EXERCISE:
Tally the lines of the entries below that hold the word "thick", and please give only the total.

PROVIDED RECORDS:
Calculated properties

r²SCAN gives the (110) surface of Ta4W2Mo3 (space group I4/mmm) (remark: on (110), with the saddle 0.37 eV below the gas) a DFT-r2SCAN reaction barrier for H2O dissociation starting from the free molecule and clean surface of 0.00 eV.

r2SCAN+rVV10 gives CuTe2I (space group P21/c, no. 14) a magnetic moment of 0.00 μB/atom.

r²SCAN gives NbTaO4 (space group I41/a, no. 88) a ΔHf of -2.84 eV/atom.

r2SCAN+rVV10 gives Pb2TeS (space group R-3m, no. 166) a ΔHf of -0.56 eV/atom.

r2SCAN+rVV10 predicts that In4Au6K (space group P-6, no. 174) has a B0 of 85 GPa.

r²SCAN gives the (310) surface of Nb5Si3 (space group I4/mcm) a vacuum work function of 4.02 eV.

r²SCAN gives VScGe (space group I4/mmm, no. 139) a surface energy γ of the lowest-energy face in its most stable termination of 0.96 J m⁻² and a work function ϕ of the energetically favoured termination of the easiest-to-form crystal face of 3.08 eV.

GGA-PBEsol gives the Nb2TiB4(114) surface (space group Immm, no. 71) a vacuum work function of 3.84 eV.

r2SCAN+rVV10 predicts that MgPo (space group F-43m, no. 216) has a calculated electronic band gap of 1.74 eV.

GGA-PBEsol predicts that InCuTh (space group F-43m, no. 216) has a V/N of 23.8 Å^3/atom.

r²SCAN gives Ba3Ge2B6O16 (space group P-1) a mass density of 4.54 g/cm³, a formation energy ΔEcp relative to the most competing phases of -14 meV atom⁻¹ and an atomization energy per atom of 6.26 eV/atom.

DFT-LDA predicts that C40 CrSi2 (space group P6222) has a calculated electronic band gap of 0.32 eV. Experiment gives CrSi2 (P6222) a band gap of 0.4 eV (hexagonal C40, quoted from earlier experiments).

compound & symmetry & system & theory & remark & isotropic part of the ¹¹⁵In hyperfine interaction [MHz] & anisotropic ¹¹⁵In hyperfine interaction constant b (A∥ = a + 2b) [MHz] \\
\hline
bixbyite In2O3 & #206 & defect pair of Sn substituting for In and an In vacancy defect, charge -1, spin 1/2, on the In site with 6 O at a mean 2.18 Å and the In site with 6 O at a mean 2.19 Å, about C1 symmetry, nucleus: In with 6 O at 2.12 to 2.23 Å, 4.7 Å from the atom with the most spin & r2SCAN on HSE06 geometries & this charge is never the stable one; the isotropic part lacks core polarization & -26.1 & 1.01 \\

DFT results

## CsIrTaO$_{6}$ (space group No. 74)
DFT (r2SCAN) results
formation energy: -1.93 eV/atom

DFT results

| Crystal | Symmetry | Case | Method | Result |
|---|---|---|---|---|
| Fe$_2$Co$_2$Al | R$\bar{3}$m | (0001) surface plane, 12.4 Å film | TASK | net spin moment 1.70 μB per atom |
| Ti$_4$AuInC$_2$ | P$\bar{6}$m2 | Pb$_{\mathrm{In}}$ center, 1 in 4 | r²SCAN+SOC | ΔE$_{sub}$ 0.30 eV |
| AlBNP | Pmc2$_1$ | Ge$_{\mathrm{B}}$ center, 1 in 8 | MACE-MPA-0 (machine-learned potential) | ΔE$_{sub}$ 1.06 eV |
| Sc$_2$HfRu$_3$ | P4/mmm | (101) surface plane, 9.1 Å film | r2SCAN | E$_{vac}$ − E$_F$ 3.59 eV |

Task: estimate the GGA-PBEsol result for the (110) surface of fcc copper (8.9 Å film).
Answer: electron work function 4.5 eV
As measured, it has a work function of 4.5 eV (single crystal, (110) face, angle-resolved photoemission).

Q: What does GGA-PBEsol give for the (010) surface of marcasite FeTe2 in Pnnm (12.3 Å film)?
A: The electron work function is 4.8 eV.

Task: estimate the DFT-LDA result for a sheet of graphite (C) in P63/mmc (4 layers) (remark: doubtful).
Answer: electron work function 4.5 eV
Experimentally, C (graphene, P63/mmc) has a work function of 4.5 eV (monolayer, UPS).

Q: What does r2SCAN meta-GGA give for Br_Se (next to 1 Hf and 2 Nb) in a sheet of NbHfSe₄ (12.5% Br) (remark: doubtful: the cells may differ in a second way, such as a distortion that only some of them made, so their differences needn't come from the stated change)?
A: The electron work function is 5.3 eV.

Task: estimate the r2SCAN meta-GGA result for the (001) surface of B20 osmium monosilicide (9.6 Å film).
Answer: electron work function 4.9 eV

Task: estimate the GGA-PBE result for a two-dimensional (2D) nanosheet of niobium(IV) selenide in P6₃/mmc (2 layers) (remark: doubtful).
Answer: electron work function 5.6 eV

Q: What does GGA-PBEsol give for a (001) thin film of zirconium monocarbide (about 12 Å thick, with Ta for the outermost Zr)?
A: The electron work function is 3.9 eV.

Task: estimate the rev-vdW-DF2 result for a two-dimensional (2D) nanosheet of PtTe in R3̄m (4 layers).
Answer: electron work function 4.8 eV

Q: What does AM05 give for a (101) thin film of copper(II) oxide (about 8 Å thick, with Se for the outermost O)?
A: The electron work function is 5.0 eV.

Q: What does GGA-PBE give for the (010) surface of TiPtSi2 in Pmc21 (6.6 Å film)?
A: The electron work function is 4.8 eV.

Q: What does GGA-PBEsol give for the (001) surface of Al₁₂Mo in Im3̄ (3.8 Å film)?
A: The electron work function is 4.2 eV.

Q: What does HSEsol give for a sheet of Sc4SeTe2S3 (remark: doubtful)?
A: The electron work function is 4.8 eV.

Task: estimate the GGA-PBE result for a (11-20) film of CoPd (about 8 Å thick).
Answer: electron work function 4.6 eV

Q: What does r2SCAN meta-GGA give for the (110) surface of Sn₄Cu in Ccce (11.1 Å film)?
A: The electron work function is 4.3 eV.

Q: What does GGA-PBE give for the (110) surface of L10 CuNi in P4/mmm (7.1 Å film)?
A: The electron work function is 4.8 eV.

Task: estimate the GGA-PBEsol result for the (100) surface of Ti₄ZrN₅ in C2/m (8.8 Å film).
Answer: electron work function 3.9 eV

Task: estimate the GGA-PBEsol result for neutral Se_Ga in a sheet of gallium(II) selenide (36-atom cell) (remark: doubtful).
Answer: electron work function 5.0 eV

Q: What does DFT-LDA give for the (001) surface of ReSTe in F4̄3m (5.1 Å film)?
A: The electron work function is 4.9 eV.

Q: What does GGA-PBEsol give for the (10-10) surface of MoAl5 in P6322 (4.2 Å film)?
A: The electron work function is 4.5 eV.

Q: What does PBE+D3(BJ) give for a two-dimensional (2D) nanosheet of silicon ditelluride in P3̄m1 (1 layer)?
A: The electron work function is 4.7 eV.

Task: estimate the r2SCAN meta-GGA result for the (0001) surface of Mo₂As₂O in R3̄m (18.9 Å film).
Answer: electron work function 4.8 eV

Task: estimate the GGA-PBE result for the (10-10) surface of TaN in P-62m (15.1 Å film).
Answer: electron work function 3.9 eV
As measured, TaN (phase not stated) has a work function of 4.3 eV (film, approximate, gate metal).

Task: estimate the GGA-PBEsol result for the (110) surface of MnAu2 in I4/mmm (11.8 Å film).
Answer: electron work function 4.9 eV

Q: What does GGA-PBE give for the (110) surface of PtZrGe in F4̄3m (6.5 Å film)?
A: The electron work function is 4.0 eV.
Within Meep, on r2SCAN, triclinic CuWO4 (P-1, no. 2) (gap: own, wavelength: 248, period: 100, width: 30, height: 150) is found to have a polarization extinction ratio (PER) of the wire grid at 248 nm of 25.6 dB and a wire-grid polarizer transmittance at 248 nm of 47 %.
Ir5Sn7 (I4mm) was studied in r²SCAN, where its mean interband contribution to Im ε between 800 and 2500 nm equals 15.7, its ⟨σ_abs⟩/V over the 700–1350 nm band for a small sphere in H₂O equals 3.4 μm² per μm³ and its ⟨σ_abs⟩/V over the 400–700 nm band for a small sphere in H₂O equals 10.5 μm² per μm³.
Hg2CdTe2S (I-4m2, no. 119) was studied in r2SCAN+rVV10, where its bulk modulus K equals 47 GPa.
osarsite (OsAsS) (P21/c) was studied in r2SCAN+rVV10, where its net spin moment equals 0.00 μB per atom.
Within r²SCAN, CdBeSe2 (Pna21, no. 33) is found to have a formation energy from the elements of -0.83 eV per atom.
rock-salt LaO (Fm-3m) was studied in r²SCAN, where its α²F-weighted log-average phonon energy from r2SCAN equals 15.5 meV, its intrinsic London penetration depth calculated with r²SCAN equals 43 nm, its ξ_clean (r²SCAN) equals 37 nm, its relative spread of the superconducting gap Δ_k across the Fermi surface in r2SCAN equals 21 % and its r2SCAN-calculated λ × mean-squared phonon energy equals 440 meV².
Cs2MnFe(CN)6 (Fm-3m, no. 225) was studied in r²SCAN, where its shear modulus of elasticity equals 14 GPa and its elastic modulus equals 39 GPa.
Tm2CO (C2/c, no. 15) was studied in r²SCAN (remark: 4f moments left out), where its net spin moment equals 0.00 μB per atom.
Within r²SCAN, Li2IrGa (F-43m) is found to have a calculated electronic band gap of 0.00 eV.
Mg4MnSe5 (I-4) was studied in r2SCAN+rVV10, for one domain at 0 K, where its absolute value of the piezoelectric charge constant d_33 along the c axis equals 0.0 pC/N.
the (1 1 1) NdAg8Zn4 surface (I4/mmm, no. 139) was studied in r²SCAN, where its surface energy per unit area equals 1.08 J m⁻².
Within phonons alone in r2SCAN, at 300 K, Ba3Nb2O7 (I4/mmm, no. 139) is found to have an electron mean free path λ (300 K) of 12.4 nm and a phonon-limited electrical resistivity at room temperature of 20.39 μΩ cm.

FINAL ANSWER:
3